Bosnia and Herzegovina
Since mid-2018, the route via Bosnia and Herzegovina (BiH) became one of the most travelled mixed migration routes in the Western Balkans and by June 2019, authorities in BiH have detected more than 34,900 arrivals to the country. Transit corridors from Bulgaria/North Macedonia and Serbia, as well as through Albania and Montenegro merge in Bosnia and Herzegovina. Strict border controls by Croatian border police severely limit the possibilities for onward movement and as reception capacities in BiH are limited there are critical needs for direct humanitarian assistance.
The Danish Refugee Council (DRC) decided to re-open its office in the country in late July 2018, with main office in Sarajevo and a field office in Bihać (Una-Sana canton) with activities implemented in Una-Sana, Herzegovina-Neretva, Sarajevo and Tuzla cantons, aiming at supporting the BiH authorities in managing increased migration flows and corresponding challenges in the country.
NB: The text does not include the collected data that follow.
At the ML-PBEsol level, Ti5Ge4 [Pnma] shows an electron-phonon resistivity at 300 K of 106 uOhm cm.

Neural-network predictions for possibly hypothetical materials (not calculations).

## Bi5O2 (C2/c), (010) surface
ML-DFT (r2SCAN) results
surface energy: 0.2 J/m2

## YbIrRuO4 (R3m), (11-20) surface
ML-DFT (LDA) results
surface energy: 1.7 J/m2

## C2H2O4 (P21/c), (010) surface
ML-r²SCAN+rVV10 results
surface energy: 0.3 J/m2

## Sr2MgTeO6(11-1) (C2/m)
ML-DFT (r2SCAN) results
surface energy: 1.3 J/m2

## BaPt2PbBi intermetallic (P21/m), (001) facet
ML-r²SCAN+rVV10 results
surface energy: 0.8 J/m2

## Li7La3Gd21Al7 intermetallic (P-4), (001) facet
ML-DFT (r2SCAN) results
surface energy: 0.9 J/m2

## Cu2B2TeS3 (C2), (100) surface
ML-DFT (r2SCAN) results
surface energy: 0.3 J/m2

## BaSnS3 (barium tin sulfide) (Pnma), (100) facet
ML-DFT (r2SCAN) results
surface energy: 0.4 J/m2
| compound | space group | method | result |
|---|---|---|---|
| Sc2NCl3 | Cmme | ML-r2SCAN meta-GGA | electronic dielectric constant 4.08 |
| La6Al2SiS14 | P3 | ML-HSE06 hybrid DFT | electronic dielectric constant 5.91 |
| RaV2In4Pt3S15 | P1 | ML-r2SCAN meta-GGA | r2SCAN high-frequency relative permittivity 7.50 |
| Fe2ZnO4 | I41/amd | ML-HSE06 hybrid DFT | electronic dielectric constant 4.82 |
## a-Al$_{0.91}$Y$_{0.09}$O$_{0.75}$N$_{0.5}$
ML-hybrid DFT (HSE06) results
remark: a learned potential made the glass
predicted gap with tail states: 3.82 eV

## Ba$_5$Au$_4$In in P4/mmm, #123
ML-DFT (r2SCAN) results
ħω_p: 4.10 eV

## Zn$_2$Si$_2$SbP$_3$ in C2, #5
ML-HSEsol results
remark: without LO-TO splitting
maximum zone-center phonon frequency (no LO-TO splitting): 487 cm-1

## In$_{0.4375}$Ga$_{0.5625}$As$_{0.9375}$P$_{0.0625}$/CdS$_{1-x}$Te$_x$ (x = 0.3125) interface, pseudomorphic on GaSb(001)
ML-HSE06+SOC results
remark: this method failed a lab check
VBM of In$_{0.4375}$Ga$_{0.5625}$As$_{0.9375}$P$_{0.0625}$ relative to CdS$_{0.6875}$Te$_{0.3125}$: 0.68 eV

## Sr$_3$VSb$_3$ in Cmme, #67
ML-DFT (r2SCAN) results
predicted band gap: 0.08 eV

## amorphous SiO$_2$/HfO$_2$ with a mixed-oxide dipole layer (50% Mg, 50% W)
ML-DFT (r2SCAN) results
remark: a learned potential made the glass; this method failed a lab check; the HfO2 is largely crystalline
Vth change: -0.200 V

## Hf$_4$PdC$_3$ in R$\bar{3}$m, #166
ML-DFT (r2SCAN) results
ρ(300 K): 36.7 micro-ohm cm

## ScZr$_2$RhAu$_2$Al$_3$ in Amm2, #38
ML-DFT (r2SCAN) results
formation energy per atom: -0.85 eV/atom

## a-La$_2$O$_3$-Al$_2$O$_3$-SiO$_2$ (29.1 mol% SiO$_2$ and 28.2 mol% Al$_2$O$_3$, balance La$_2$O$_3$)
ML-DFT (r2SCAN) results
remark: a learned potential made the glass
energy of formation (E$_{form}$): -3.42 eV/atom

## YZn/BP(001) interface
ML-r²SCAN with HSE06 band edges results
remark: this method failed a lab check
Schottky barrier Φ$_n$: 0.81 eV

## tetragonal TiAl$_3$(001) grown on orthorhombic AuSn$_4$(110)
ML-r²SCAN+rVV10 results
remark: this method failed a lab check
interfacial work of separation: 2.22 J m⁻²

## ML PtS$_2$ contacted by TaC(100)
ML-r²SCAN+rVV10 with HSE06 band edges results
remark: this method failed a lab check
Schottky barrier Φ$_n$: 0.75 eV

## Ba$_2$Sr$_4$Sc$_5$AgO$_{14}$ in Ccc2, #37
ML-r²SCAN and r²SCAN+rVV10 results
electronic contribution to the dielectric constant: 4.14

## ML MoSi$_2$N$_4$ contacted by RuO$_2$(110)
ML-r²SCAN+rVV10 with HSE06 band edges results
remark: this method failed a lab check
Schottky barrier Φ$_n$: 1.49 eV

## cubic NaBr(100)/triclinic HfZrO$_4$(110) [baddeleyite (110)] heterostructure
ML-r²SCAN+rVV10 with HSE06 band edges results
VBM of NaBr relative to HfZrO$_4$: 0.03 eV

## HfTa$_4$B$_6$(101) in Cmmm, #65
ML-DFT (r2SCAN) results
electron work function: 4.31 eV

Programmatically DRC with the support of ECHO, UNHCR and UNICEF focuses on two main sectors of intervention:
- Protection and advocacy on behalf of persons of concern
- Health assistance through support to direct health care responders
More specifically, DRC in BiH focuses on improving access to primary and secondary health care including psychosocial and mental health services to refugees, migrants and asylum seekers, as well as on enhancing the overall protective environment, with a focus on case management in SGBV (Sexual and Gender Based Violence) and timely outreach protection response to rights violations in border areas.
Main partners and donors of DRC in BiH are:
- European Commission Directorate-General for European Civil Protection and Humanitarian Aid Operations (DG ECHO)
- Delegation of the European Union to Bosnia and Herzegovina
- United Nations High Commissioner for Refugees (UNHCR)
- United Nations Children's Fund (UNICEF)
DRC works with the support of the BiH Federal Ministry of Health and the Ministries of Health, Labor and Social Policy of the Una-Sana, Sarajevo and Herzegovina-Neretva cantons, with direct engagement with health institutions at cantonal and local level. Cooperation is maintained with other relevant Ministries, UN agencies, international and local organizations and actors.
DRC has been working in Bosnia and Herzegovina since 1992 and closed its office in the country at the end of January 2010 after 18 years. BiH was one of the first international operations in DRC’s history and one that has profiled DRC as an international humanitarian responder. At the time of the closure of the DRC mission in BiH in 2010, it was decided that the authorities and local NGOs would take over DRC’s work.